TU Darmstadt is currently involved in three Clusters of Excellence in the highly competitive Excellence Strategy competition. Wu's appointment to the professorship of Computational Cognitive Science at the Department of Human Sciences will further strengthen the expertise of TU Darmstadt in the two networks ‘The Adaptive Mind’ (TAM) and ‘Reasonable AI’ (RAI). At the same time, his acceptance of the professorship also demonstrates the international reputation of cognitive sciences at TU Darmstadt.

With Professor Loes von Dam, Professor Thomas S. A. Wallis and Humboldt Professor Angela Yu, a number of high-ranking scientists with international backgrounds are already conducting research in this field.

Wu will join the TU in June 2025. The LOEWE funding will start on 1 January 2026. He will be a member of the Centre for Cognitive Science at the TU Darmstadt and the Hessian Centre for Artificial Intelligence, hessian.AI.

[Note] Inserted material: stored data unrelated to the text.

{"compound": "ordered Ge0.75Si0.25O2", "space_group": "P2", "system": "under uniaxial strain of +3% in the [100] direction", "method": "CHGNet 0.3.0 (machine-learned potential)", "strain-induced change in total energy [meV atom⁻¹]": 5.935, "uniaxial stress (tension positive) [GPa]": 6.978}
{"compound": "cubic LaAlO3", "space_group": "Pm-3m", "system": "under uniaxial strain of -1.5% in the [111] direction", "method": "DFT-PBEsol", "strain-induced change in total energy [meV atom⁻¹]": 3.100, "uniaxial stress (tension positive) [GPa]": -5.945}
{"compound": "C3 Nb3 Ta1", "space_group": "R3m", "system": "(0001) biaxial strain, ε = +0.5%", "method": "MACE-MPA-0 (machine-learned potential)", "strain-induced change in total energy [meV atom⁻¹]": 0.979, "mean in-plane stress (negative in compression) [GPa]": 2.487}
{"compound": "Al5InN6", "space_group": "P-3m1", "system": "+5.4% shear strain between [1-100] and [0001]", "method": "PBE+D4", "strain-induced change in total energy [meV atom⁻¹]": 13.48, "τ_shear [GPa]": 8.897}
{"compound": "MgCd2SSe2", "space_group": "Imm2", "system": "-2.4% biaxial strain in the (001) plane", "method": "PET-OMAD-S (machine-learned potential)", "strain-induced change in total energy [meV atom⁻¹]": 3.993, "mean in-plane stress (negative in compression) [GPa]": -1.060}
{"compound": "Ba2 O6 Ti1 Zr1", "space_group": "Amm2", "system": "(100) biaxial strain, ε = +2%", "method": "r2SCAN+rVV10", "strain-induced change in total energy [meV atom⁻¹]": 8.119, "mean in-plane stress (negative in compression) [GPa]": 4.391}
{"compound": "V3B4", "space_group": "Immm", "system": "-1.6% biaxial strain in the (001) plane", "method": "MACE-MPA-0 (machine-learned potential)", "strain-induced change in total energy [meV atom⁻¹]": 11.20, "mean in-plane stress (negative in compression) [GPa]": -13.50}
{"compound": "Al1 Cu3 In2 O6", "space_group": "C2/m", "system": "(001) biaxial strain, ε = +2%", "method": "DFT-PBEsol", "strain-induced change in total energy [meV atom⁻¹]": 8.073, "mean in-plane stress (negative in compression) [GPa]": 5.155}
{"compound": "tetragonal CaTiO3", "space_group": "I4/mcm", "system": "(001) biaxial strain, ε = -2.4%", "method": "rigid-ion Morse (force field)", "strain-induced change in total energy [meV atom⁻¹]": 12.20, "mean in-plane stress (negative in compression) [GPa]": -7.494}
{"compound": "S2 Zr1", "space_group": "Pca21", "system": "under uniaxial strain of -1.5% in the [100] direction", "method": "PET-OMAD-S (machine-learned potential)", "strain-induced change in total energy [meV atom⁻¹]": 1.868, "uniaxial stress (tension positive) [GPa]": -2.034}
{"compound": "Fe1 Ga3", "space_group": "P42/mnm", "system": "(001) biaxial strain, ε = +3%", "method": "PET-MAD-S 1.6+D3(BJ) (machine-learned potential)", "strain-induced change in total energy [meV atom⁻¹]": 14.58, "mean in-plane stress (negative in compression) [GPa]": 5.150}
{"compound": "La2 Ni1 O6 Zn1", "space_group": "R-3", "system": "+3% uniaxial deformation along [0001], cell otherwise fixed", "method": "MACE-MPA-0 (machine-learned potential)", "strain-induced change in total energy [meV atom⁻¹]": 7.725, "uniaxial stress (tension positive) [GPa]": 6.565}
{"compound": "white tin (Sn)", "system": "(110) biaxial strain, ε = -0.5%", "method": "PET-OMat-S (machine-learned potential)", "strain-induced change in total energy [meV atom⁻¹]": 0.266, "mean in-plane stress (negative in compression) [GPa]": -0.334}
{"compound": "Hf1 O6 Pb2 Zr1", "space_group": "R3m", "system": "under uniaxial strain of +1% in the [11-20] direction", "method": "DFT-PBEsol", "strain-induced change in total energy [meV atom⁻¹]": 0.758, "uniaxial stress (tension positive) [GPa]": 1.847}
{"compound": "Ge3Si3N8", "space_group": "C2", "system": "-1% biaxial strain in the (100) plane", "method": "DFT-PBEsol", "strain-induced change in total energy [meV atom⁻¹]": 1.960, "mean in-plane stress (negative in compression) [GPa]": -2.916}
{"compound": "Ga7P5As2", "space_group": "R3m", "system": "+3% biaxial strain in the (10-10) plane, other dimensions held", "method": "SevenNet-0 (machine-learned potential)", "strain-induced change in total energy [meV atom⁻¹]": 18.45, "mean in-plane stress (negative in compression) [GPa]": 4.264}
{"compound": "delta′-Ti2N", "system": "(001) biaxial strain, ε = +3%", "method": "optB88-vdW", "remark": "doubtful: it includes the strain energy of another functional's geometry", "strain-induced change in total energy [meV atom⁻¹]": 6.326}
{"compound": "Ge3 Si2 Sn1", "space_group": "C222", "system": "(001) biaxial strain, ε = -2%", "method": "DFT-PBEsol", "strain-induced change in total energy [meV atom⁻¹]": 7.791, "mean in-plane stress (negative in compression) [GPa]": -2.666}
{"compound": "C2 Co1 N2 S2", "system": "ultrathin sheet, uniaxial strain ε_yy = +6%, y in-plane and ⊥ shortest lattice vector", "method": "MACE-MPA-0 (machine-learned potential)", "strain-induced change in total energy [meV atom⁻¹]": 30.39, "uniaxial stress (tension positive) [N/m]": 6.166}
{"compound": "Li7 Mg1", "space_group": "P-6m2", "system": "(0001) biaxial strain, ε = +2.4%", "method": "MACE-MPA-0 (machine-learned potential)", "strain-induced change in total energy [meV atom⁻¹]": 2.398, "mean in-plane stress (negative in compression) [GPa]": 0.777}
{"compound": "Mo4GaTe8", "space_group": "F-43m", "system": "+1% biaxial strain in the (001) plane", "method": "PET-OMat-S (machine-learned potential)", "strain-induced change in total energy [meV atom⁻¹]": 1.874, "mean in-plane stress (negative in compression) [GPa]": 1.074}
{"compound": "Hf1 S1 Si1", "space_group": "P4/nmm", "system": "(001) biaxial strain, ε = +1%", "method": "DFT-PBEsol", "strain-induced change in total energy [meV atom⁻¹]": 3.165, "mean in-plane stress (negative in compression) [GPa]": 3.088}
{"compound": "ordered Sn0.5Ge0.5O2", "space_group": "P21/c", "system": "(001) biaxial strain, ε = -1%", "method": "PET-OMat-S (machine-learned potential)", "strain-induced change in total energy [meV atom⁻¹]": 2.134, "mean in-plane stress (negative in compression) [GPa]": -3.135}
{"compound": "O6 Sc3 Y1", "space_group": "R3", "system": "+4.5% biaxial strain in (11-20), no Poisson relaxation", "method": "DFT-PBE", "remark": "doubtful", "strain-induced change in total energy [meV atom⁻¹]": 48.77}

LOEWE Professorships at TU Darmstadt

LOEWE Start Professorships are aimed at excellent scientists at an early stage in their careers, who are attracted to or retained in Hesse as a centre of science with funding of up to two million euros for a period of six years. Further funding lines are LOEWE Top Professorships and LOEWE Transfer Professorships. With Charley Wu, the tenth LOEWE professorship is coming to TU Darmstadt. So far, Professor Iryna Gurevych, Professor Marcus Rohrbach, Professor Mira Mezini, Professor Carsten Binnig (all in computer science) and Professor Achim Schwenk (physics) have been awarded LOEWE top professorships. Professor Timo Richarz (Mathematics), Professor Anna Rohrbach (computer science) and Professor Anna C. Bakenecker (Electrical Engineering and Information Technology) hold LOEWE start professorships. One of the first four LOEWE transfer professorships went to Professor Matthias Weigold (Mechanical Engineering).

Personal details

After studying philosophy and cognitive science in Vancouver and Vienna, Dr Charley Wu worked at the Max Planck Institute for Human Development in Berlin and completed his doctorate in psychology at Humboldt University in Berlin. He then conducted research as a postdoc at the renowned Harvard University. From 2020, he led a research group at the University of Tübingen, financed by the Cluster of Excellence ‘Machine Learning for Science’ and the Tübingen AI Centre. In 2024, he was awarded an ERC Starting Grant and the Rising Star Award from the American Psychological Society.

Cluster of Excellence projects RAI and TAM

‘The Adaptive Mind’ (TAM) and “Reasonable AI” (RAI) are two of the projects with which TU Darmstadt and its partner universities are currently applying for funding in the Cluster of Excellence line as part of the Excellence Strategy of the German federal and state governments. TU Darmstadt is represented in the Excellence Strategy competition with a total of three project outlines. In addition to ‘TAM’ from the field of cognitive sciences and ‘RAI’ on artificial intelligence, this is CoM2Life on communicating biomaterials.